India has called for a new global partnership to stimulate the weak economic growth through long-term investments in critical sectors and enhancing trade. The global economic recovery is only progressing slowly and growth is weaker than expected while risks persist, Ashish Sinha, a First Secretary in India’s UN Mission, told the General Assembly committee dealing with economic and financial matters on Thursday. In this scenario, there was great need for a renewed global partnership to promote longer-term investment, including foreign direct investment, in critical sectors such as transportation, agriculture, energy, infrastructure, and information and communications technology, he said.
“Policies for enhancing economic growth and growth inducing investment should be our top priority,” he said. In July, the World Bank projected the global growth rate for this year to be just 2.7 per cent, marginally up from last year’s 2.4 per cent.

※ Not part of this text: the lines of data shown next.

Simulation summary

| Formula | Space group | Case | Theory | Result |
|---|---|---|---|---|
| ReTeCl | #2 | - | r2SCAN+rVV10 | cell volume per atom 25.7 Å^3/atom |
| EuIrGe2 | #63 | - | r2SCAN | magnetization M 0.00 μB/atom |
| K2SnBr6 | #14 | - | HSE06 | computed VBM–CBM gap 2.56 eV |
| V4IrPtB4 | #71 | - | r2SCAN | ΔHf -0.73 eV/atom |
| LiCo6Ge4P2 | #191 | - | PBE | cell volume per atom 12.5 Å^3/atom |
| VMoCl6 | #22 | - | r2SCAN+U+rVV10 | magnetization M 0.00 μB/atom |
| Zr2Sn2Se5S | Pmn21 | - | HSE06+D3 | computed direct gap Eg^dir 1.08 eV; density ρ 5.64 g/cc; decomposition energy (negative if stable) 27 meV per atom |
| Ba2Pt4Si | #160 | - | r2SCAN | ΔHf -0.93 eV/atom |
| NaFe2CuAs2 | #129 | - | r2SCAN | density ρ 6.00 g/cc; E_coh 3.53 eV/atom; DOS at the Fermi level 0.36 per eV per atom |
| RbPF6 | #36 | - | r2SCAN | magnetization M 0.00 μB/atom |
| BeSiO3 | #39 | gap: G0W0, wavelength: 160, thickness: 500 | r2SCAN with independent particles and G0W0's gap | polarization-dependent absorption edge shift 0.15 eV; α at λ = 160 nm 0.00 per μm; IPA optical dielectric constant 2.31; Abbe number (νd) 121.3 |
| Tl3InF6 | #225 | - | HSE06 | magnetization M 0.00 μB/atom |
| LaRh2H4 | #88 | - | r2SCAN | ΔHf -0.42 eV/atom |
| BaMgSi2O6 | #87 | - | r2SCAN | density ρ 3.70 g/cc; decomposition energy (negative if stable) 94 meV per atom; E_coh 6.08 eV/atom |
| Ag3VO4 | #161 | - | r2SCAN | magnetization M 0.00 μB/atom |
| Ca3La2W2O12 | #148 | - | PBE | magnetization M 0.00 μB/atom |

Sinha said: “The new partnership should also identify effective mechanisms to mobilise additional resources for financing sustainable development.” He recommended trade liberalisation and integration into the global economy as a way to spur growth in developing countries citing the case made by Arvind Panagariya, the former vice chairperson of the Niti Aayog, in his keynote address to the committee.
“Open trade is a means to create employment and contribute to achievement of SDGs (UN’s Sustainable Development Goals) through greater economic activity and revenues,” he said. “Developing countries derive significant benefit from an open, fair, rule-based, predictable, and non-discriminatory trading and financial system.” Sinha gave an assurance of India’s support for a multilateral trading system with the World Trade Organisation (WTO) “as the cornerstone”. “India believes that multilateral negotiations such as those envisaged under the Doha Development Agenda (DDA) are aimed at addressing existing inequities in the trading system and must be given high priority,” he said.
The DDA the WTO negotiation launched in Doha in 2001 aimed at lowering trade barriers and revising trading rules to mainly benefit developing countries. Sinha said that additional measures such as improving rural infrastructure were needed to help integrate rural households into world markets.